By Everett Brazil, III

The Newkirk Herald Journal

NEWKIRK — Kansas native Brandon Curry has a passion for agriculture, a love he has had his entire life. Now, he is bringing that love to Kay County, as he is serving as an intern for the Kay County OSU Cooperative Extension office for the summer.

The OSU student began his role Monday, May 24. He is already enjoying the role after only a week and a half.

“So far, I definitely think the people have been helping me a lot, and I’m hoping to get to work with everyone,” he said.

Curry hails from Wellington, Kan., where his father, Buddy Curry, serves as a college professor, and also serves as CTE department chair and agriculture program coordinator and instructor at Cowley College, Wellington.

Curry was immersed in agriculture from a young age due to his father’s influence, as well as the 4-H program. That influence led him to pursue a degree in agriculture.

“We did a little farming and ranching, and I’ve shown animals all my life,” he said. “I enjoy the variety agriculture provides, and with an ag degree, there are opportunities outside agriculture.”

He started his career at Midland Marketing Cooperative, Hays, Kan., pursuing a double-major in animal science and business at OSU. He sees many future opportunities inside and outside of agriculture with the double major.
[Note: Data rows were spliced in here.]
Compound, Symmetry, System, Functional, Atomic volume [Å³/atom]
Al3GaInSb5, "Cm, #8", -0.8% isotropic strain within the (001) plane, PET-OMat-S+D3(BJ) (machine-learned potential), 30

Simulation summary

Within hybrid DFT (HSE06), Bi$_2$RbCs$_2$Br$_9$ (P321) is found to have a calculated bandgap of 3.23 eV.

Co$_2$Ge$_3$O$_8$ (C2/m) was studied in hybrid DFT (HSE06), where its calculated bandgap equals 3.74 eV.

GaNi$_5$As (P4/mmm) was studied in hybrid DFT (HSE06), where its calculated bandgap equals 0.00 eV.

Within hybrid DFT (HSE06), Fe$_2$O$_5$Te (P2$_1$/c) is found to have a calculated bandgap of 3.41 eV.

Within hybrid DFT (HSE06), Cu$_2$LaBaO$_5$ (P4/mmm) is found to have a calculated bandgap of 1.07 eV.

Within hybrid DFT (HSE06), TcEuSrH$_6$ (F$\bar{4}$3m) is found to have a calculated bandgap of 1.18 eV.

Tutton's salt Rb$_2$Fe(SO$_4$)$_2$·6H$_2$O was studied in hybrid DFT (HSE06), where its calculated bandgap equals 4.29 eV.

Within r2SCAN+rVV10, SbS$_{24}$Cl$_3$ (R3m) is found to have a calculated bandgap of 2.44 eV.

Sr2GdBiO6 (P21/c) was studied in hybrid DFT (HSE06), where its calculated bandgap equals 3.59 eV.

Ti$_2$Li$_3$Na$_3$F$_{12}$ (P$\bar{1}$) was studied in r2SCAN+U, where its calculated bandgap equals 2.05 eV.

“The reason I’m a double-major is, I can go into banking or marketing, or managing any type of facility,” he said.

He explored an Extension path on the advice of OSU youth livestock specialist Rusty Gosz, who also happens to know his father,” he said.

“I’ve always been told I should go into Extension (by my professors),” he said.
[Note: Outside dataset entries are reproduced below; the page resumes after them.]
First-principles data

1. Na6CdI8 [Fm-3m]: DFT-LDA mean electron mass 0.39 electron masses
2. Cd3Hg2ZnTe6 [P3m1]: r2SCAN meta-GGA mean electron mass 0.05 electron masses
3. cubic ZrO2 [Fm-3m]: DFT (PBEsol) mean electron mass 0.76 electron masses
4. AlB3P4 [P-6m2]: r2SCAN meta-GGA mean electron mass 0.31 electron masses
5. RbH8InN4 [P4/n]: PW91 mean electron mass 0.42 electron masses
6. Mg3InAlO6 [R3m]: DFT (PBEsol) mean electron mass 0.33 electron masses
7. BaSc2HfO6 [R32]: vdW-DF-C09 mean electron mass 0.48 electron masses
8. YScGaN3 [I4mm]: DFT (PBEsol) mean electron mass 0.26 electron masses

So far, Curry has stayed busy at the Kay County Extension office. He helped Kay County 4-H Educator Liz Nicholson with the 4-H Food Showdown in Blackwell Friday evening, and attended a bird feeder program at Pioneer Technology Center. He also helped Kay County Agriculture Educator Shannon Mallory with pest problems in trees in Kildare.
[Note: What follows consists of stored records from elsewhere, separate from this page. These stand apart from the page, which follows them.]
Simulation summary

Formula & Space group & Functional & Result \\
\hline
tetragonal NbCuGa & I4/mmm, No. 139 & r2SCAN & main component Vzz of the EFG tensor at Nb -0.40 ×10²¹ V/m²; EFG asymmetry parameter η at the Nb site 0.00; modulus of the niobium nuclear quadrupole coupling e²Qq/h 3.13 MHz; highest-frequency Nb NQR line 0.521 MHz; main component Vzz of the EFG tensor at Cu 2.00 ×10²¹ V/m²; EFG asymmetry parameter η at the Cu site 0.24 \\
Ca4CuAg3 & Pmm2 & r2SCAN & main component Vzz of the EFG tensor at Cu -2.89 ×10²¹ V/m²; EFG asymmetry parameter η at the Cu site 0.65; modulus of the copper nuclear quadrupole coupling e²Qq/h 15.4 MHz; highest-frequency Cu NQR line 8.22 MHz \\
tetragonal Sr₂AgAu₄Al₃ & P4̄m2, No. 115 & r2SCAN & main component Vzz of the EFG tensor at Sr -1.69 ×10²¹ V/m²; EFG asymmetry parameter η at the Sr site 0.98; modulus of the strontium nuclear quadrupole coupling e²Qq/h 12.4 MHz; highest-frequency Sr NQR line 1.90 MHz; main component Vzz of the EFG tensor at Ag 4.62 ×10²¹ V/m²; EFG asymmetry parameter η at the Ag site 0.00 \\
tetragonal Hf₂Cu₃Ag & P4mm, No. 99 & r2SCAN & main component Vzz of the EFG tensor at Ag 2.78 ×10²¹ V/m²; EFG asymmetry parameter η at the Ag site 0.00 \\
tetragonal Ca₂ScAu₄Ga₃ & P4̄m2, No. 115 & r2SCAN & main component Vzz of the EFG tensor at Ca 0.84 ×10²¹ V/m²; EFG asymmetry parameter η at the Ca site 0.86; modulus of the calcium nuclear quadrupole coupling e²Qq/h 0.833 MHz; highest-frequency Ca NQR line 0.164 MHz; main component Vzz of the EFG tensor at Sc 1.89 ×10²¹ V/m²; EFG asymmetry parameter η at the Sc site 0.00 \\
triclinic C₁₅H₁₀ClFO₂S & P1̄, No. 2 & r²SCAN+rVV10 & main component Vzz of the EFG tensor at S -19.5 ×10²¹ V/m²; EFG asymmetry parameter η at the S site 0.20; modulus of the sulfur nuclear quadrupole coupling e²Qq/h 32.7 MHz; highest-frequency S NQR line 16.5 MHz; main component Vzz of the EFG tensor at Cl 34.6 ×10²¹ V/m²; EFG asymmetry parameter η at the Cl site 0.15 \\
orthorhombic La₃InAl & Cmcm, No. 63 & r2SCAN & main component Vzz of the EFG tensor at In -2.09 ×10²¹ V/m²; EFG asymmetry parameter η at the In site 0.05; modulus of the indium nuclear quadrupole coupling e²Qq/h 39.0 MHz; highest-frequency In NQR line 6.50 MHz; main component Vzz of the EFG tensor at Al -0.12 ×10²¹ V/m²; EFG asymmetry parameter η at the Al site 0.36 \\
C12H10CdN2O4 & I4122 & r²SCAN+rVV10 & main component Vzz of the EFG tensor at N -7.23 ×10²¹ V/m²; EFG asymmetry parameter η at the N site 0.21; modulus of the nitrogen nuclear quadrupole coupling e²Qq/h 3.57 MHz; highest-frequency N NQR line 2.86 MHz; main component Vzz of the EFG tensor at Cd -5.10 ×10²¹ V/m²; EFG asymmetry parameter η at the Cd site 0.95 \\
orthorhombic LaMgGa₂ & Pnma, No. 62 & r2SCAN & main component Vzz of the EFG tensor at La -2.54 ×10²¹ V/m²; EFG asymmetry parameter η at the La site 0.94; modulus of the lanthanum nuclear quadrupole coupling e²Qq/h 12.6 MHz; highest-frequency La NQR line 2.45 MHz; main component Vzz of the EFG tensor at Mg 0.61 ×10²¹ V/m²; EFG asymmetry parameter η at the Mg site 0.60 \\
La4Sb2AsN2 & C2/m & r²SCAN+rVV10 & main component Vzz of the EFG tensor at Sb 29.2 ×10²¹ V/m²; EFG asymmetry parameter η at the Sb site 0.82; modulus of the antimony nuclear quadrupole coupling e²Qq/h 383 MHz; highest-frequency Sb NQR line 104 MHz; main component Vzz of the EFG tensor at As 5.14 ×10²¹ V/m²; EFG asymmetry parameter η at the As site 0.81 \\
cubic ZrB₁₂ & Fm3̄m, No. 225 & r2SCAN & main component Vzz of the EFG tensor at Zr 0.00 ×10²¹ V/m²; main component Vzz of the EFG tensor at B 1.13 ×10²¹ V/m²; EFG asymmetry parameter η at the B site 0.91; modulus of the boron nuclear quadrupole coupling e²Qq/h 1.11 MHz; highest-frequency B NQR line 0.627 MHz \\
α-Na₂CuP₂O₇ & - & r²SCAN+U & main component Vzz of the EFG tensor at Cu -16.0 ×10²¹ V/m²; EFG asymmetry parameter η at the Cu site 0.45; modulus of the copper nuclear quadrupole coupling e²Qq/h 85.3 MHz; highest-frequency Cu NQR line 44.1 MHz \\
monoclinic K₂TiO₂Se & C2/c, No. 15 & r2SCAN & main component Vzz of the EFG tensor at K 1.10 ×10²¹ V/m²; EFG asymmetry parameter η at the K site 0.81; modulus of the potassium nuclear quadrupole coupling e²Qq/h 1.61 MHz; highest-frequency K NQR line 0.887 MHz; main component Vzz of the EFG tensor at Ti 6.05 ×10²¹ V/m²; EFG asymmetry parameter η at the Ti site 0.71 \\
monoclinic Li₈CuN₃ & C2/m, No. 12 & r2SCAN & main component Vzz of the EFG tensor at Cu -12.5 ×10²¹ V/m²; EFG asymmetry parameter η at the Cu site 0.01; modulus of the copper nuclear quadrupole coupling e²Qq/h 66.4 MHz; highest-frequency Cu NQR line 33.2 MHz \\
orthorhombic Mn₈Si₂B₃ & Pmmn, No. 59 & r2SCAN & main component Vzz of the EFG tensor at Si 3.75 ×10²¹ V/m²; EFG asymmetry parameter η at the Si site 0.41 \\
trigonal CsInSnCl₆ & P312, No. 149 & r²SCAN+rVV10 & main component Vzz of the EFG tensor at Cs -3.98 ×10²¹ V/m²; EFG asymmetry parameter η at the Cs site 0.00; modulus of the cesium nuclear quadrupole coupling e²Qq/h 0.330 MHz; highest-frequency Cs NQR line 0.071 MHz; main component Vzz of the EFG tensor at In -0.38 ×10²¹ V/m²; EFG asymmetry parameter η at the In site 0.00 \\
Ca2Zn3GaGe4 & P-4m2 & r2SCAN & main component Vzz of the EFG tensor at Ca 0.60 ×10²¹ V/m²; EFG asymmetry parameter η at the Ca site 0.33; modulus of the calcium nuclear quadrupole coupling e²Qq/h 0.597 MHz; highest-frequency Ca NQR line 0.126 MHz; main component Vzz of the EFG tensor at Ga -4.23 ×10²¹ V/m²; EFG asymmetry parameter η at the Ga site 0.00 \\
tetragonal Ba₄Sm₂Cu₂O₉ & P4̄n2, No. 118 & r²SCAN+U & main component Vzz of the EFG tensor at Ba -12.7 ×10²¹ V/m²; EFG asymmetry parameter η at the Ba site 0.88; modulus of the barium nuclear quadrupole coupling e²Qq/h 72.2 MHz; highest-frequency Ba NQR line 40.5 MHz; main component Vzz of the EFG tensor at Cu -6.45 ×10²¹ V/m²; EFG asymmetry parameter η at the Cu site 0.04 \\
tetragonal NaLiCu₂Cl₄ & I4̄2m, No. 121 & r2SCAN & main component Vzz of the EFG tensor at Na 0.094 ×10²¹ V/m²; EFG asymmetry parameter η at the Na site 0.00; modulus of the sodium nuclear quadrupole coupling e²Qq/h 0.237 MHz; highest-frequency Na NQR line 0.118 MHz; main component Vzz of the EFG tensor at Li -0.049 ×10²¹ V/m²; EFG asymmetry parameter η at the Li site 0.00 \\
monoclinic La₆SbS₅ & C2/m, No. 12 & r²SCAN+rVV10 & main component Vzz of the EFG tensor at Sb -0.57 ×10²¹ V/m²; EFG asymmetry parameter η at the Sb site 0.27; modulus of the antimony nuclear quadrupole coupling e²Qq/h 7.48 MHz; highest-frequency Sb NQR line 2.21 MHz \\
KCdCl3 & Pnma & r²SCAN+rVV10 & main component Vzz of the EFG tensor at K -0.60 ×10²¹ V/m²; EFG asymmetry parameter η at the K site 0.49; modulus of the potassium nuclear quadrupole coupling e²Qq/h 0.882 MHz; highest-frequency K NQR line 0.458 MHz; main component Vzz of the EFG tensor at Cd -4.77 ×10²¹ V/m²; EFG asymmetry parameter η at the Cd site 0.91 \\
monoclinic RbAgBaI₄ & P2₁/m, No. 11 & r²SCAN+rVV10 & main component Vzz of the EFG tensor at Rb -1.68 ×10²¹ V/m²; EFG asymmetry parameter η at the Rb site 0.33; modulus of the rubidium nuclear quadrupole coupling e²Qq/h 5.43 MHz; highest-frequency Rb NQR line 2.77 MHz; main component Vzz of the EFG tensor at Ag -2.24 ×10²¹ V/m²; EFG asymmetry parameter η at the Ag site 0.53 \\
orthorhombic Ta₄Ga₂N & Pbam, No. 55 & r2SCAN & main component Vzz of the EFG tensor at Ga -8.72 ×10²¹ V/m²; EFG asymmetry parameter η at the Ga site 0.64; modulus of the gallium nuclear quadrupole coupling e²Qq/h 36.0 MHz; highest-frequency Ga NQR line 19.2 MHz; main component Vzz of the EFG tensor at N 0.44 ×10²¹ V/m²; EFG asymmetry parameter η at the N site 0.98 \\
Mn2V2O7 & P21/c & r²SCAN+U & main component Vzz of the EFG tensor at Mn 3.49 ×10²¹ V/m²; EFG asymmetry parameter η at the Mn site 0.47; modulus of the manganese nuclear quadrupole coupling e²Qq/h 27.9 MHz; highest-frequency Mn NQR line 8.05 MHz; main component Vzz of the EFG tensor at V 5.26 ×10²¹ V/m²; EFG asymmetry parameter η at the V site 0.62 \\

He is also looking forward with new program ideas.

“I’m creating a meat judging program for the county to see if the kids are interested in meat judging,” he said. “If you want to learn more about meat judging, I’ll elaborate on it,” he said.

Kay County Extension leaders are thrilled to have him as part of their program this summer.

Curry indicated that his goal is to serve in the Extension service, but even business or marketing could be career goals. Whatever path he chooses, it’s all driven by a love of agriculture.

“Agriculture is always growing and testing the limits of technology. We’re producing more yields per acre, just based on technology,” he said. “It is always changing and growing. We have to feed the world somehow.”